» **Exercise description**
Each record below has to be printed verbatim.

» **Records for this task**
Relaxed structures: Ba3HfSn2O9

A uniaxial stress strained Ba3HfSn2O9 along [110]. Positive strain is tensile. The atoms and the rest of the lattice relaxed, so that the only stress is the imposed one.

Ba3HfSn2O9 (P4/mmm), -1% uniaxial strain along [110], relaxed in PBEsol (VASP):
{"group": "Cmmm", "cell": {"a": 5.794, "b": 5.87, "c": 12.379}, "sites": [["Ba", "2a", 0, 0, 0], ["Ba", "4k", 0, 0, 0.3321], ["Hf", "2c", 0, 0.5, 0.5], ["O", "2b", 0, 0.5, 0], ["O", "4f", 0.25, 0.25, 0.5], ["O", "4l", 0, 0.5, 0.3331], ["O", "8m", 0.25, 0.25, 0.167], ["Sn", "4l", 0, 0.5, 0.1667]]}

Ba3HfSn2O9 (P4/mmm), -0.5% uniaxial strain along [110], relaxed in PBEsol (VASP):
{"group": "Cmmm", "cell": {"a": 5.824, "b": 5.861, "c": 12.366}, "sites": [["Ba", "2a", 0, 0, 0], ["Ba", "4k", 0, 0, 0.3321], ["Hf", "2c", 0, 0.5, 0.5], ["O", "2b", 0, 0.5, 0], ["O", "4f", 0.25, 0.25, 0.5], ["O", "4l", 0, 0.5, 0.333], ["O", "8m", 0.25, 0.25, 0.167], ["Sn", "4l", 0, 0.5, 0.1666]]}

Ba3HfSn2O9 (P4/mmm), +0.5% uniaxial strain along [110], relaxed in PBEsol (VASP):
{"group": "Cmmm", "cell": {"a": 5.844, "b": 5.882, "c": 12.342}, "sites": [["Ba", "2a", 0, 0, 0], ["Ba", "4k", 0, 0, 0.3321], ["Hf", "2c", 0, 0.5, 0.5], ["O", "2b", 0, 0.5, 0], ["O", "4f", 0.25, 0.25, 0.5], ["O", "4l", 0, 0.5, 0.333], ["O", "8m", 0.25, 0.25, 0.167], ["Sn", "4l", 0, 0.5, 0.1666]]}

Ba3HfSn2O9 (P4/mmm), +1% uniaxial strain along [110], relaxed in PBEsol (VASP):
{"group": "Cmmm", "cell": {"a": 5.836, "b": 5.911, "c": 12.33}, "sites": [["Ba", "2a", 0, 0, 0], ["Ba", "4k", 0, 0, 0.332], ["Hf", "2c", 0, 0.5, 0.5], ["O", "2b", 0, 0.5, 0], ["O", "4f", 0.25, 0.25, 0.5], ["O", "4l", 0, 0.5, 0.333], ["O", "8m", 0.25, 0.25, 0.167], ["Sn", "4l", 0, 0.5, 0.1666]]}

Ba3HfSn2O9 (P4/mmm), +1% uniaxial strain along [110], other dimensions held, relaxed in PBEsol (VASP):
{"group": "Cmmm", "cell": {"a": 5.853, "b": 5.911, "c": 12.354}, "sites": [["Ba", "2a", 0, 0, 0], ["Ba", "4k", 0, 0, 0.3321], ["Hf", "2c", 0, 0.5, 0.5], ["O", "2b", 0, 0.5, 0], ["O", "4f", 0.25, 0.25, 0.5], ["O", "4l", 0, 0.5, 0.333], ["O", "8m", 0.25, 0.25, 0.167], ["Sn", "4l", 0, 0.5, 0.1667]]}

» **Exercise solution**
Relaxed structures: Ba3HfSn2O9

A uniaxial stress strained Ba3HfSn2O9 along [110]. Positive strain is tensile. The atoms and the rest of the lattice relaxed, so that the only stress is the imposed one.

Ba3HfSn2O9 (P4/mmm), -1% uniaxial strain along [110], relaxed in PBEsol (VASP):
{"group": "Cmmm", "cell": {"a": 5.794, "b": 5.87, "c": 12.379}, "sites": [["Ba", "2a", 0, 0, 0], ["Ba", "4k", 0, 0, 0.3321], ["Hf", "2c", 0, 0.5, 0.5], ["O", "2b", 0, 0.5, 0], ["O", "4f", 0.25, 0.25, 0.5], ["O", "4l", 0, 0.5, 0.3331], ["O", "8m", 0.25, 0.25, 0.167], ["Sn", "4l", 0, 0.5, 0.1667]]}

Ba3HfSn2O9 (P4/mmm), -0.5% uniaxial strain along [110], relaxed in PBEsol (VASP):
{"group": "Cmmm", "cell": {"a": 5.824, "b": 5.861, "c": 12.366}, "sites": [["Ba", "2a", 0, 0, 0], ["Ba", "4k", 0, 0, 0.3321], ["Hf", "2c", 0, 0.5, 0.5], ["O", "2b", 0, 0.5, 0], ["O", "4f", 0.25, 0.25, 0.5], ["O", "4l", 0, 0.5, 0.333], ["O", "8m", 0.25, 0.25, 0.167], ["Sn", "4l", 0, 0.5, 0.1666]]}

Ba3HfSn2O9 (P4/mmm), +0.5% uniaxial strain along [110], relaxed in PBEsol (VASP):
{"group": "Cmmm", "cell": {"a": 5.844, "b": 5.882, "c": 12.342}, "sites": [["Ba", "2a", 0, 0, 0], ["Ba", "4k", 0, 0, 0.3321], ["Hf", "2c", 0, 0.5, 0.5], ["O", "2b", 0, 0.5, 0], ["O", "4f", 0.25, 0.25, 0.5], ["O", "4l", 0, 0.5, 0.333], ["O", "8m", 0.25, 0.25, 0.167], ["Sn", "4l", 0, 0.5, 0.1666]]}

Ba3HfSn2O9 (P4/mmm), +1% uniaxial strain along [110], relaxed in PBEsol (VASP):
{"group": "Cmmm", "cell": {"a": 5.836, "b": 5.911, "c": 12.33}, "sites": [["Ba", "2a", 0, 0, 0], ["Ba", "4k", 0, 0, 0.332], ["Hf", "2c", 0, 0.5, 0.5], ["O", "2b", 0, 0.5, 0], ["O", "4f", 0.25, 0.25, 0.5], ["O", "4l", 0, 0.5, 0.333], ["O", "8m", 0.25, 0.25, 0.167], ["Sn", "4l", 0, 0.5, 0.1666]]}

Ba3HfSn2O9 (P4/mmm), +1% uniaxial strain along [110], other dimensions held, relaxed in PBEsol (VASP):
{"group": "Cmmm", "cell": {"a": 5.853, "b": 5.911, "c": 12.354}, "sites": [["Ba", "2a", 0, 0, 0], ["Ba", "4k", 0, 0, 0.3321], ["Hf", "2c", 0, 0.5, 0.5], ["O", "2b", 0, 0.5, 0], ["O", "4f", 0.25, 0.25, 0.5], ["O", "4l", 0, 0.5, 0.333], ["O", "8m", 0.25, 0.25, 0.167], ["Sn", "4l", 0, 0.5, 0.1667]]}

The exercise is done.